What is needed: In the forum thread below on converting UTF-16 CSV files for a Hive table, explain in one to three sentences why running split –l alongside iconv is offered as a solution.

Document section:
════════════════

One of my client is trying to create an external Hive table in HDP from CSV files, (about 30 files, total of 2.5 TeraBytes)
But the files are formatted as: “Little-endian, UTF-16 Unicode text, with CRLF, CR line terminators”. Here are couple of issues
Is there an easy way to convert CSV/TXT files from Unicode (UTF-16 / UCS-2) to ASCII (UTF-8)?
Is there is a way for Hive to recognize this format?
He tried to use iconv to convert the utf-16 format to ascii format but it but it fails when source file is more than 15 GB file.
iconv -c -f utf-16 -t us-ascii
Here are some solution options i received from Ryan Merriman, Benjamin Leonhardi & Peter Coates
You can use split –l to break the bigger file into small one while using iconv
I suppose it would be a good idea to write a little program using icu if iconv fails.
You can try to do it in Java. Here’s one example:
You can try using File(Input|Output)Stream and String classes. You can specify character encoding when reading (converting byte to String):
String s = String(byte bytes, Charset charset)

════════════════

Source material:

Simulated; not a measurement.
{"formula": "VMn4Ga3", "space_group": "P4/mmm", "property": "plasma frequency and Fermi velocity", "method": {"name": "r²SCAN", "program": "The DFT code and BoltzTraP2 26.3.1", "known_error": "In our tests on 28 metals, its plasma frequencies missed the measured ones by 13% in the median and were mostly too high, most of all in the magnets Fe and FeSn, at 1.7 and 2.6 times the measured."}, "notes": ["BoltzTraP2 interpolated the bands from 432 irreducible k-points. The sums over the Fermi surface are at 300 K, without spin–orbit coupling. The plasma frequency is Drude's, unscreened. All electrons are taken to have one mean free path λ, which isn't calculated. Correlations that make electrons heavier are left out.", "These are the figures of the magnetic order that is given, and can change much with that order.", "The remaining notes are on the crystal's structure and ground state.", "r²SCAN can give a metal moments that are too large, or that the real one lacks, and can choose the wrong order.", "r²SCAN's large moments on Mn made several metals' volumes over 5% too large in our tests."], "values": {"plasma_frequency_eV": 4.2, "rms_fermi_velocity_1e5_m_per_s": 5.58, "resistivity_times_mean_free_path_1e-16_ohm_m2": 18.3, "lowest_plasma_frequency_eV": 2.43, "highest_plasma_frequency_eV": 4.84, "resistivity_times_mean_free_path_along_best_axis_1e-16_ohm_m2": 14.3, "resistivity_times_mean_free_path_along_worst_axis_1e-16_ohm_m2": 42.2, "spin_polarisation_of_current_percent": 80}, "structure": {"cell": {"a": 3.134, "c": 11.579}, "sites": [["V", "1a", 0, 0, 0], ["Mn", "2h", 0.5, 0.5, 0.122], ["Mn", "2h", 0.5, 0.5, 0.3754], ["Ga", "1b", 0, 0, 0.5], ["Ga", "2g", 0, 0, 0.2454]], "relaxed_in": "r²SCAN", "starting_structure": "a calculated one from the Alexandria database"}, "ground_state": {"method": "r²SCAN", "program": "dft", "energy_above_hull_meV_per_atom": 54, "magnetic_order": "ferrimagnetic"}, "notes_on_the_results": {"notes": ["The plasma frequency is 4.84 eV in the ab plane and 2.43 along c, with a root mean square of 4.20.", "The resistivity times λ is 14.3 × 10⁻¹⁶ Ω m² in the ab plane and 42.2 along c, with a harmonic mean of 18.3.", "The mean plasma frequency is 3.97 eV for the majority spin and 1.34 eV for the minority spin, which add in squares. In these sums the two spins have 0.15 and 0.15 states per eV and atom, with root-mean-square velocities of 7.48 and 2.53 × 10⁵ m/s. With one relaxation time, the current's spin polarisation is 80%, in favour of the majority spin."]}, "run_times": {"this_property": ["r²SCAN single point with band energies, 5 runs (8 atoms, 726 k-points, spin-polarised): from 7 s (bands at 84 k-points) to 21 s (bands at 320 k-points) on 16 vCPUs, summing to 76 s.", "BoltzTraP2, band interpolation and Boltzmann transport, 3 runs (8 atoms, 12 bands): from 14 s (84 irreducible k-points) to 19 s (432 irreducible k-points) on 4 vCPUs (Intel Xeon), summing to 47 s.", "Together these used 23 vCPU-minutes."]}}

════════════════

Solution for this exercise: The attempt to convert the files with iconv fails when a source file is larger than 15 GB. The split –l command breaks a bigger file into smaller ones, so iconv can be used on each piece.